Directions for this task:
From first line to last, write out the data precisely as shown.

Records to process:

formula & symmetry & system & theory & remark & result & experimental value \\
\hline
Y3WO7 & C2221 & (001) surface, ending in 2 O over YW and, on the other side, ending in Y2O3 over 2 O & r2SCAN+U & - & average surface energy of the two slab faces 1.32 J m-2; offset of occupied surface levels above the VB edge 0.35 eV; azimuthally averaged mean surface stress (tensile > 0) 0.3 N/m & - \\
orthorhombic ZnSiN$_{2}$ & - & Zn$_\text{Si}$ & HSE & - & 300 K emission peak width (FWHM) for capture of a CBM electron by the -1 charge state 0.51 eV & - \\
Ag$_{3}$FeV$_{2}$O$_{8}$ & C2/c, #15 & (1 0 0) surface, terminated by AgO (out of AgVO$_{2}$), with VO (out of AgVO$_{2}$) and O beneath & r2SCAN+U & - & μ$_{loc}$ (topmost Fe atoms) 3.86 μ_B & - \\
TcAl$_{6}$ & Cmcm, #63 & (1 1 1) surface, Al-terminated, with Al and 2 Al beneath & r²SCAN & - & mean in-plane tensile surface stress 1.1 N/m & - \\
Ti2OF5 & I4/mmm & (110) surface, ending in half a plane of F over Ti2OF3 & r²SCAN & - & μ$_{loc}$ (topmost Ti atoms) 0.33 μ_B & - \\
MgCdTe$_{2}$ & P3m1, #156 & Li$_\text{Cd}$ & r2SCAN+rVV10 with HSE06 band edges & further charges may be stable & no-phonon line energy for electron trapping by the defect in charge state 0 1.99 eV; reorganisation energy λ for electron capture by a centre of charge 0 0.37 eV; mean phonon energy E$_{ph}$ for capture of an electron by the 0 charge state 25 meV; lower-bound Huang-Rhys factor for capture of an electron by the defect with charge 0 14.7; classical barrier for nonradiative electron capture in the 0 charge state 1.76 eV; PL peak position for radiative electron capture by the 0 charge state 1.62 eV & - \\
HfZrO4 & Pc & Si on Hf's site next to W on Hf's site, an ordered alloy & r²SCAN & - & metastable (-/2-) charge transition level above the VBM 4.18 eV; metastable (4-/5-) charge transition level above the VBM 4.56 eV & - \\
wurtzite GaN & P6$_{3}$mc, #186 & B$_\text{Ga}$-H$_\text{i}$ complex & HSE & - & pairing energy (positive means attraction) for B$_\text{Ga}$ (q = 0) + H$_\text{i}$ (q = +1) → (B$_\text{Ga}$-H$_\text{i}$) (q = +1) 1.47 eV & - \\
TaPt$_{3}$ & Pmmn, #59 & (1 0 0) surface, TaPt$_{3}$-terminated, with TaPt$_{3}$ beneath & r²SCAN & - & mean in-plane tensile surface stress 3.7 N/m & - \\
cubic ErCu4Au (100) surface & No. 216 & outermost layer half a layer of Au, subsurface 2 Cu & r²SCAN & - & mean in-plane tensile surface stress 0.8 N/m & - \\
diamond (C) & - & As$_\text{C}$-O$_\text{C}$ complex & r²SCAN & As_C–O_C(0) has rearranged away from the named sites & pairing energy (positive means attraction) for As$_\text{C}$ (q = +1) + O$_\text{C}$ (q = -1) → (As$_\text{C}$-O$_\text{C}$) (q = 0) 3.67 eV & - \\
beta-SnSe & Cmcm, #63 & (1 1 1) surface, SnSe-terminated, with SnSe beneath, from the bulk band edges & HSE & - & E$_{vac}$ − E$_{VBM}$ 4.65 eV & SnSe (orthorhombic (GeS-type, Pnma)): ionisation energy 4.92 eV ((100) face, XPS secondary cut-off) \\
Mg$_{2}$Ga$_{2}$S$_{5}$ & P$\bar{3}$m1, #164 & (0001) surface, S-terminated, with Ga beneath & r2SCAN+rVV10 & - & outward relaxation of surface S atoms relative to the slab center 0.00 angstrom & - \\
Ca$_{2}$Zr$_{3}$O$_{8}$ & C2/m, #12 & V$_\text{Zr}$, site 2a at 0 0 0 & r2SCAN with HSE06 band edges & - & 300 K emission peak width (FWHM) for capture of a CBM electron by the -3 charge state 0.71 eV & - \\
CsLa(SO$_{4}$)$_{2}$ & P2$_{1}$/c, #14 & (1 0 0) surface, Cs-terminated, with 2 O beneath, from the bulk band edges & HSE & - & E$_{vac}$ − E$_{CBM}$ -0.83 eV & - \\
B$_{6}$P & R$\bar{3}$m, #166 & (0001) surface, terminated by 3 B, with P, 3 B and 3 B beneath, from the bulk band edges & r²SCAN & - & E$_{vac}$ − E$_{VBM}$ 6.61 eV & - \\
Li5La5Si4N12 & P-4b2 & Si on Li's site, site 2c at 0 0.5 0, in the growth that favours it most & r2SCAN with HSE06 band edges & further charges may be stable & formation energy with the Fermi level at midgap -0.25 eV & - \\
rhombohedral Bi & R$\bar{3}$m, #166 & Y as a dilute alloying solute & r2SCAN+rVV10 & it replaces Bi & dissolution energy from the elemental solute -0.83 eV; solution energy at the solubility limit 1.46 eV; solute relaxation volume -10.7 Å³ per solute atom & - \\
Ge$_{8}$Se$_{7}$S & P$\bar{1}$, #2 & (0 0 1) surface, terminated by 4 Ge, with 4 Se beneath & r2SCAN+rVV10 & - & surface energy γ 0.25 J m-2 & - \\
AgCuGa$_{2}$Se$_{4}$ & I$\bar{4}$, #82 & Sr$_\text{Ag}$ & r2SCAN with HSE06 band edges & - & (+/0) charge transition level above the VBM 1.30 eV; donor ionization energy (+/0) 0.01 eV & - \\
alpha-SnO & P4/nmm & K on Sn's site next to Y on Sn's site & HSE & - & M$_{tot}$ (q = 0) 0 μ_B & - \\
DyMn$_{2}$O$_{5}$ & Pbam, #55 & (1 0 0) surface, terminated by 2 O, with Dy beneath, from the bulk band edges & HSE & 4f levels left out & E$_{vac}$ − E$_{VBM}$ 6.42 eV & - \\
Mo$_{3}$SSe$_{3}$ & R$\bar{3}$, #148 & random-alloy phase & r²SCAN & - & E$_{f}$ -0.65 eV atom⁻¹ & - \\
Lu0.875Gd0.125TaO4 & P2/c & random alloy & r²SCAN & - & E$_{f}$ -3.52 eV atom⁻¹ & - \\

Exercise result:
formula & symmetry & system & theory & remark & result & experimental value \\
\hline
Y3WO7 & C2221 & (001) surface, ending in 2 O over YW and, on the other side, ending in Y2O3 over 2 O & r2SCAN+U & - & average surface energy of the two slab faces 1.32 J m-2; offset of occupied surface levels above the VB edge 0.35 eV; azimuthally averaged mean surface stress (tensile > 0) 0.3 N/m & - \\
orthorhombic ZnSiN$_{2}$ & - & Zn$_\text{Si}$ & HSE & - & 300 K emission peak width (FWHM) for capture of a CBM electron by the -1 charge state 0.51 eV & - \\
Ag$_{3}$FeV$_{2}$O$_{8}$ & C2/c, #15 & (1 0 0) surface, terminated by AgO (out of AgVO$_{2}$), with VO (out of AgVO$_{2}$) and O beneath & r2SCAN+U & - & μ$_{loc}$ (topmost Fe atoms) 3.86 μ_B & - \\
TcAl$_{6}$ & Cmcm, #63 & (1 1 1) surface, Al-terminated, with Al and 2 Al beneath & r²SCAN & - & mean in-plane tensile surface stress 1.1 N/m & - \\
Ti2OF5 & I4/mmm & (110) surface, ending in half a plane of F over Ti2OF3 & r²SCAN & - & μ$_{loc}$ (topmost Ti atoms) 0.33 μ_B & - \\
MgCdTe$_{2}$ & P3m1, #156 & Li$_\text{Cd}$ & r2SCAN+rVV10 with HSE06 band edges & further charges may be stable & no-phonon line energy for electron trapping by the defect in charge state 0 1.99 eV; reorganisation energy λ for electron capture by a centre of charge 0 0.37 eV; mean phonon energy E$_{ph}$ for capture of an electron by the 0 charge state 25 meV; lower-bound Huang-Rhys factor for capture of an electron by the defect with charge 0 14.7; classical barrier for nonradiative electron capture in the 0 charge state 1.76 eV; PL peak position for radiative electron capture by the 0 charge state 1.62 eV & - \\
HfZrO4 & Pc & Si on Hf's site next to W on Hf's site, an ordered alloy & r²SCAN & - & metastable (-/2-) charge transition level above the VBM 4.18 eV; metastable (4-/5-) charge transition level above the VBM 4.56 eV & - \\
wurtzite GaN & P6$_{3}$mc, #186 & B$_\text{Ga}$-H$_\text{i}$ complex & HSE & - & pairing energy (positive means attraction) for B$_\text{Ga}$ (q = 0) + H$_\text{i}$ (q = +1) → (B$_\text{Ga}$-H$_\text{i}$) (q = +1) 1.47 eV & - \\
TaPt$_{3}$ & Pmmn, #59 & (1 0 0) surface, TaPt$_{3}$-terminated, with TaPt$_{3}$ beneath & r²SCAN & - & mean in-plane tensile surface stress 3.7 N/m & - \\
cubic ErCu4Au (100) surface & No. 216 & outermost layer half a layer of Au, subsurface 2 Cu & r²SCAN & - & mean in-plane tensile surface stress 0.8 N/m & - \\
diamond (C) & - & As$_\text{C}$-O$_\text{C}$ complex & r²SCAN & As_C–O_C(0) has rearranged away from the named sites & pairing energy (positive means attraction) for As$_\text{C}$ (q = +1) + O$_\text{C}$ (q = -1) → (As$_\text{C}$-O$_\text{C}$) (q = 0) 3.67 eV & - \\
beta-SnSe & Cmcm, #63 & (1 1 1) surface, SnSe-terminated, with SnSe beneath, from the bulk band edges & HSE & - & E$_{vac}$ − E$_{VBM}$ 4.65 eV & SnSe (orthorhombic (GeS-type, Pnma)): ionisation energy 4.92 eV ((100) face, XPS secondary cut-off) \\
Mg$_{2}$Ga$_{2}$S$_{5}$ & P$\bar{3}$m1, #164 & (0001) surface, S-terminated, with Ga beneath & r2SCAN+rVV10 & - & outward relaxation of surface S atoms relative to the slab center 0.00 angstrom & - \\
Ca$_{2}$Zr$_{3}$O$_{8}$ & C2/m, #12 & V$_\text{Zr}$, site 2a at 0 0 0 & r2SCAN with HSE06 band edges & - & 300 K emission peak width (FWHM) for capture of a CBM electron by the -3 charge state 0.71 eV & - \\
CsLa(SO$_{4}$)$_{2}$ & P2$_{1}$/c, #14 & (1 0 0) surface, Cs-terminated, with 2 O beneath, from the bulk band edges & HSE & - & E$_{vac}$ − E$_{CBM}$ -0.83 eV & - \\
B$_{6}$P & R$\bar{3}$m, #166 & (0001) surface, terminated by 3 B, with P, 3 B and 3 B beneath, from the bulk band edges & r²SCAN & - & E$_{vac}$ − E$_{VBM}$ 6.61 eV & - \\
Li5La5Si4N12 & P-4b2 & Si on Li's site, site 2c at 0 0.5 0, in the growth that favours it most & r2SCAN with HSE06 band edges & further charges may be stable & formation energy with the Fermi level at midgap -0.25 eV & - \\
rhombohedral Bi & R$\bar{3}$m, #166 & Y as a dilute alloying solute & r2SCAN+rVV10 & it replaces Bi & dissolution energy from the elemental solute -0.83 eV; solution energy at the solubility limit 1.46 eV; solute relaxation volume -10.7 Å³ per solute atom & - \\
Ge$_{8}$Se$_{7}$S & P$\bar{1}$, #2 & (0 0 1) surface, terminated by 4 Ge, with 4 Se beneath & r2SCAN+rVV10 & - & surface energy γ 0.25 J m-2 & - \\
AgCuGa$_{2}$Se$_{4}$ & I$\bar{4}$, #82 & Sr$_\text{Ag}$ & r2SCAN with HSE06 band edges & - & (+/0) charge transition level above the VBM 1.30 eV; donor ionization energy (+/0) 0.01 eV & - \\
alpha-SnO & P4/nmm & K on Sn's site next to Y on Sn's site & HSE & - & M$_{tot}$ (q = 0) 0 μ_B & - \\
DyMn$_{2}$O$_{5}$ & Pbam, #55 & (1 0 0) surface, terminated by 2 O, with Dy beneath, from the bulk band edges & HSE & 4f levels left out & E$_{vac}$ − E$_{VBM}$ 6.42 eV & - \\
Mo$_{3}$SSe$_{3}$ & R$\bar{3}$, #148 & random-alloy phase & r²SCAN & - & E$_{f}$ -0.65 eV atom⁻¹ & - \\
Lu0.875Gd0.125TaO4 & P2/c & random alloy & r²SCAN & - & E$_{f}$ -3.52 eV atom⁻¹ & - \\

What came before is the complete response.